There is also a black doctor with a suitcase full of botox and a dodgy conscience and Leslie Phillips from Carry-On (past the grave) did a cameo in the second episode. Nicholls is more buffed and matt finished than Jones and Nicholls character has sex in a wine bar and his consulting room. Will it run as long as Peak Practice? Probably not, but it will be lipglossy fun like Footballers’ Wives and Hotel Babylon.

Joe Dolan

The man in the hat, Paddy O’Gorman, in his new programme O’Gorman’s Summer, had a gentle gem of a programme when he visited the grave of Joe Dolan for RTE 1. It is wonderful, the easy way that Paddy manages to get people to speak so intimately about their lives. A brother of Joe Dolan, Paddy, spoke about visiting the grave everyday just to talk to Joe. A Chinese woman sang a Buddist song of peace to Joe, and it was a sad sort of wonderful moment. O’Gorman also spoke to other people about their families and the custom of annual graveyard Sundays. This was good television.

Dragons Back

The popular BBC2 series, Dragon’s Den, returned with some weird items like a pillow to rest against a window, a bedsheet with a dividing line – a layline – down the middle. But one Dragon invested STG£75,000 in a pop group called Hamfatter – a theatrical term meaning third rate or worse. The band are trying to control their future recording career by using a Dragon to go where a reputable record company would not. Could it work? Do self-produced records work? Consider two Waterford projects; Liam Merriman, who went to Nashville to make his cd or Shane Barry, of Shane and the Distractions, who is soon to release his self-produced cd. Can ambition pay for itself? Must you make your own luck?

Burn Out

The new BBC2 mini-series about Big Oil and global issues, Burn Up, is a real hotch potch of good guys and bad guys in a glossy Big Oil suits versus ethnic Inuits who care about Life and Values. Stephen Segal has done this stuff much better, then again, Michael Caine was his baddie. What Spooks good looker in a suit, Rupert Penry-Jones, is doing in it, I don’t understand except that Anglo-Canadian producers love his posh accent. However, it’s great to see Bradley Whitford from The Wet Wing as Mack, a baddie with a scary crew-cut, who thinks that the melting of the polar ice-cap will be good for shipping business. But it gets funnier when a carbon dioxide emissions protester douses herself in petrol to burn in a black cloud. Oh and there’s a bit about solar panels saving the world as well.

Emmy Nominations

Over 450 nominees were announced in Los Angeles for the 60th anniversary Emmy TV Awards. Mad Men shown on BBC4 got 16 nominations for its sex and cigarettes story about 1960s admen in New York. Glenn Close got a best actress nomination for Damages, the legal and dodgy show. 30 Rock on TV3 got 17 nominations. Fifty years ago cowboy shows dominated these awards, now it’s office politics or water-color shows as they call them in America. Dexter, the good-guy serial killer, got a best show nomination as well as leading actor Michael C. Hall for best actor. 90 awards will be announced in September with a list of British actors in the running like Judi Dench, Eileen Atkins, Ricky Gervais, Ashley Jensen, Tom Wilkinson and Hugh Laurie.

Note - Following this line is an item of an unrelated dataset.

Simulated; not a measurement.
{"material": "amorphous Ge₂₆As₂₂Te₃₃.₈Se₁₈.₂", "family": "chalcogenide glasses", "design": {"Ge": 26, "As": 22, "Sb": 0, "Si": 0, "Ga": 0, "chalcogens": {"Te": 65, "Se": 35}}, "nominal_atomic_percent": {"Ge": 26, "As": 22, "Te": 33.8, "Se": 18.2}, "method": "One small cell of this glass, which a learned potential quenched from the melt. r²SCAN-D3 in the DFT code relaxed the atoms without spin, in a cell whose volume the potential had set, and HSE06 was run on the result. A gap lies between a cell's highest filled and lowest empty levels at Γ. The gap without tail states leaves about four orbitals per hundred atoms out of each band. The formation energy is from the elements' crystals, with no correction. The quench is many orders of magnitude faster than any real melt's, and the glass has no hydrogen or pores, so a deposited film may be denser or lighter. This composition may crystallise or unmix when it is really melted. In tests r²SCAN-D3 lowered the potential's resting cells by 20 to 75 meV/atom, so the potential's structures are approximate.", "check_against_measurements": "None of these values has been checked against measurements.", "atoms_in_the_cell": {"As": 18, "Ge": 21, "Se": 15, "Te": 27}, "shows_crystalline_order": false, "formation_energy_ev_per_atom": 0.009, "r2scan_gap_ev": 0.591, "r2scan_gap_without_tail_states_ev": 1.084, "hse06_gap_ev": 0.845, "hse06_gap_without_tail_states_ev": 1.425, "relaxation": {"converged": true, "steps": 10, "energy_change_ev": -1.553, "largest_force_left_ev_per_angstrom": 0.036}, "structure_from_the_learned_potential": {"cubic_cell_side_angstrom": 13.664, "positions_angstrom": {"As": [[1.568, 12.636, 3.225], [7.857, 8.808, 2.191], [4.088, 3.34, 6.794], [11.697, 9.122, 4.721], [12.408, 7.844, 12.254], [1.67, 2.828, 9.877], [0.34, 4.432, 11.28], [10.669, 6.408, 11.125], [6.865, 4.092, 8.837], [12.542, 3.255, 7.487], [9.638, 11.686, 7.074], [1.331, 5.491, 6.62], [2.74, 4.602, 8.477], [9.492, 5.987, 13.317], [2.919, 4.529, 4.926], [5.64, 7.687, 2.192], [3.135, 9.799, 10.842], [9.504, 12.388, 3.037]], "Ge": [[8.051, 1.273, 0.09], [1.585, 10.474, 4.447], [2.678, 7.179, 13.395], [11.664, 0.477, 0.224], [6.043, 4.371, 13.571], [11.02, 4.05, 0.194], [9.716, 10.838, 13.039], [4.35, 7.076, 8.952], [5.538, 11.734, 4.06], [9.753, 10.642, 4.828], [2.841, 13.407, 5.245], [0.117, 1.918, 5.802], [9.717, 8.52, 10.239], [6.546, 0.379, 7.376], [10.197, 3.804, 6.734], [0.699, 8.934, 7.727], [3.944, 1.28, 13.269], [5.478, 0.713, 10.367], [0.972, 3.836, 13.606], [10.465, 0.261, 6.385], [10.876, 7.69, 6.61]], "Se": [[7.23, 11.74, 6.954], [4.394, 13.525, 8.494], [9.218, 4.602, 8.769], [2.498, 7.66, 6.664], [4.857, 9.49, 9.235], [9.034, 8.51, 7.932], [7.962, 3.321, 12.375], [1.593, 0.572, 7.088], [7.702, 0.85, 9.592], [12.945, 4.654, 1.437], [5.966, 4.894, 6.731], [1.443, 2.86, 4.038], [13.301, 10.457, 6.032], [2.878, 5.054, 0.791], [10.087, 2.142, 1.495]], "Te": [[12.237, 0.298, 4.469], [4.098, 2.941, 11.148], [1.06, 8.882, 0.896], [3.731, 11.872, 1.996], [5.43, 2.228, 1.527], [7.507, 11.413, 1.53], [5.094, 8.199, 13.367], [7.14, 5.519, 2.177], [5.158, 12.78, 12.383], [3.635, 10.951, 6.061], [11.716, 10.117, 11.001], [10.171, 5.729, 5.016], [6.454, 6.166, 10.416], [8.64, 1.961, 5.638], [10.871, 7.963, 0.728], [7.696, 9.025, 4.783], [5.226, 0.758, 4.73], [11.608, 11.671, 1.628], [9.782, 13.414, 12.039], [7.781, 9.635, 11.474], [1.891, 8.111, 3.386], [11.849, 2.944, 11.605], [12.645, 7.054, 8.442], [2.12, 7.254, 10.786], [1.305, 10.903, 9.326], [1.416, 1.267, 0.295], [11.636, 1.073, 8.573]]}}, "structure_relaxed_by_dft": {"cubic_cell_side_angstrom": 13.664, "positions_angstrom": {"As": [[1.547, 12.364, 2.891], [7.872, 8.648, 2.22], [4.15, 3.239, 6.926], [11.745, 9.011, 4.859], [12.286, 7.977, 12.073], [1.796, 2.737, 9.999], [0.377, 4.419, 11.224], [10.47, 6.543, 11.043], [6.964, 4.051, 8.822], [12.53, 3.103, 7.597], [9.647, 11.661, 7.05], [1.361, 5.42, 6.856], [2.872, 4.559, 8.657], [9.358, 6.139, 13.255], [2.963, 4.592, 5.145], [5.654, 7.57, 2.37], [3.544, 9.782, 10.453], [9.585, 12.215, 3.047]], "Ge": [[8.019, 1.293, 0.371], [1.644, 10.388, 4.345], [2.731, 7.26, 13.358], [11.66, 0.643, 0.335], [6.152, 4.567, 13.63], [10.907, 4.134, 0.022], [9.653, 10.924, 13.064], [4.725, 6.879, 8.911], [5.649, 11.68, 4.103], [9.772, 10.519, 4.862], [2.754, 13.396, 5.025], [0.106, 2.051, 5.718], [9.374, 8.655, 10.288], [6.477, 0.465, 7.418], [10.29, 3.744, 6.716], [0.579, 8.962, 7.739], [3.869, 1.425, 13.457], [5.477, 0.472, 10.421], [0.912, 3.877, 13.555], [10.571, 0.157, 6.239], [10.758, 7.666, 6.744]], "Se": [[7.288, 11.821, 6.896], [4.356, 13.259, 8.58], [9.306, 4.566, 8.715], [2.334, 7.668, 6.73], [5.152, 9.373, 8.822], [8.817, 8.456, 7.913], [7.772, 3.117, 12.407], [1.812, 0.927, 6.931], [7.654, 0.763, 9.69], [12.878, 4.827, 1.228], [5.943, 4.942, 6.748], [1.271, 3.313, 4.038], [13.267, 10.496, 6.049], [2.899, 5.039, 0.585], [10.106, 2.364, 1.533]], "Te": [[12.387, 0.341, 4.343], [4.258, 2.883, 11.197], [0.853, 8.712, 0.803], [3.792, 11.566, 1.938], [5.166, 2.627, 1.636], [7.572, 11.301, 1.569], [5.164, 8.16, 13.525], [7.195, 5.43, 2.42], [4.99, 12.858, 12.633], [3.558, 11.06, 6.039], [11.451, 10.204, 10.859], [10.34, 5.718, 5.062], [6.709, 6.07, 10.518], [8.785, 1.951, 5.607], [10.865, 8.017, 0.634], [7.753, 8.867, 4.82], [5.144, 0.643, 4.679], [11.723, 11.675, 1.704], [9.756, 13.568, 12.238], [7.568, 10.034, 11.467], [1.595, 7.991, 3.382], [11.804, 3.04, 11.42], [12.541, 7.179, 8.585], [2.391, 7.294, 10.713], [1.382, 10.834, 9.323], [1.27, 1.279, 0.206], [11.695, 0.831, 8.49]]}}, "run_times": ["a learned potential's quench at 0.5 K/ps in LAMMPS, 4 melts to a run, 4 runs (400 to 401 atoms): 5,199 to 5,375 s each on 4 vCPUs (AMD EPYC).", "a learned potential's quench of 6 small cells in LAMMPS (81 atoms): 192 s on 4 vCPUs (AMD EPYC).", "r²SCAN-D3 relaxation, 6 runs (80 to 83 atoms): 167 to 511 s each on 16 vCPUs (Intel Xeon).", "r²SCAN-D3 single point, 6 runs (80 to 83 atoms): 11 to 28 s each on 16 vCPUs (AMD EPYC, Intel Xeon).", "HSE06 single point, 6 runs (80 to 83 atoms): 35 to 108 s each on 16 vCPUs (AMD EPYC, Intel Xeon)."]}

Surprise exclusion once again is the Baltimore cop show The Wire. Barrack Obama recently named Omar Little as his favourite character in The Wire, his favourite show. Omar, the gay stick-up man who robs drug dealers for a living, is played by Michael K. Williams. His scar is real as a result of a slashing when he was 25 and knuckle-headed as he describes it. He appeared recently in The Incredible Hulk, and the new Spike Lee war epic, Miracle At St. Anna.

Odd Bits

Londoners watch the least tv in Britain – about 3 hours 17 minutes but time shift 41 minutes and watch this stuff on Sunday mornings. Their favourite shows are EastEnders, The Apprentice and Doctor Who.

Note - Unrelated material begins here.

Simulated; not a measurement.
{"formula": "LiSbP4O12", "space_group": "C2/c", "property": "Mössbauer parameters", "of": {"nucleus": "121Sb"}, "method": {"name": "r²SCAN", "program": "dft", "known_error": "In our tests its isomer shifts missed 16 measured ones by 0.5 mm/s on average, and its quadrupole couplings missed 83 measured ones of various elements, three of them Sb's, by 10% in the median."}, "notes": ["The parameters are for atoms at rest. Velocities are for the γ ray of 37.13 keV. The coupling is eQVzz, for the ground level's tabulated quadrupole moment Q of −543 mb (Stone, IAEA, INDC(NDS)-0833, 2021).", "The isomer shift is against InSb, from the density at the nucleus by a straight line that is fitted to the measured shifts of 16 sites. In our tests that line put InSb itself at +0.47 mm/s, and not at zero. How well it ranks similar crystals hasn't been tested.", "Spin–orbit coupling is left out, which can move the gradients at and beside Sb. In our tests it moved some heavy elements' by next to nothing, and Bi's in Bi₂Se₃ by over half.", "The remaining notes are on the crystal's structure and ground state.", "The gap in r²SCAN is typically 20 to 30% too narrow, by our tests.", "With spin–orbit coupling a gap in r²SCAN is usually too narrow, so it needn't be nearer the real one than the gap without."], "values": {"sites": {"Sb": {"isomer_shift_mm_per_s": -11.6, "quadrupole_coupling_mm_per_s": 3.43, "Vzz_1e21_V_per_m2": -7.83, "asymmetry": 0.73, "Vzz_axis": "along b"}}}, "structure": {"cell": {"a": 16.297, "b": 7.003, "c": 9.765, "beta": 125.82}, "sites": [["Li", "4e", 0, 0.1887, 0.25], ["Sb", "4e", 0, 0.6666, 0.25], ["P", "8f", 0.1398, 0.0608, 0.6208], ["P", "8f", 0.1441, 0.3509, 0.1921], ["O", "8f", 0.0676, 0.4109, 0.2243], ["O", "8f", 0.067, 0.0245, 0.4371], ["O", "8f", 0.1259, 0.2242, 0.7024], ["O", "8f", 0.1229, 0.3982, 0.0252], ["O", "8f", 0.1537, 0.1275, 0.2263], ["O", "8f", 0.2497, 0.0739, 0.6559]], "relaxed_in": "r²SCAN", "starting_structure": "a calculated one from the Materials Project"}, "ground_state": {"method": "r²SCAN", "program": "dft", "energy_above_hull_meV_per_atom": 0, "magnetic_order": "none"}, "notes_on_the_results": {"notes": ["By Löwdin's projections, Sb's valence shell holds 1.88 s and 1.43 p electrons, of which the p orbital along the axis of Vzz holds 0.51 electrons, and the two across it 0.46 each on average. These counts move charge from anions to cations, so they compare only between sites with like neighbours, and to about 0.03 electron. In our tests an imbalance of under 0.2 electron followed the gradient poorly. In a few test crystals an s electron was worth about −19 mm/s of shift, and a p electron +1."]}, "run_times": {"this_property": ["r²SCAN single point with electric field gradients (36 atoms, 96 k-points): 24 s on 16 vCPUs (Intel Xeon).", "r²SCAN single point (36 atoms, 96 k-points): 36 s on 16 vCPUs (Intel Xeon).", "Together these used 16 vCPU-minutes."]}}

Heroes is the most recorded show in Scotland and Scotland watches the most arts programmes.

Welsh people watch the most films made-for-tv. Average viewing per day is 2 hours 45 minutes but 43 minutes are time-shifted. Playback or time-shifted programme statistics are relatively new idea showing the increase in DVD recorders, Sky+ and Cable Dodgyboxes.

There are no official stats on Dodgyboxes but their use is growing despite issues of legality and viewing codes.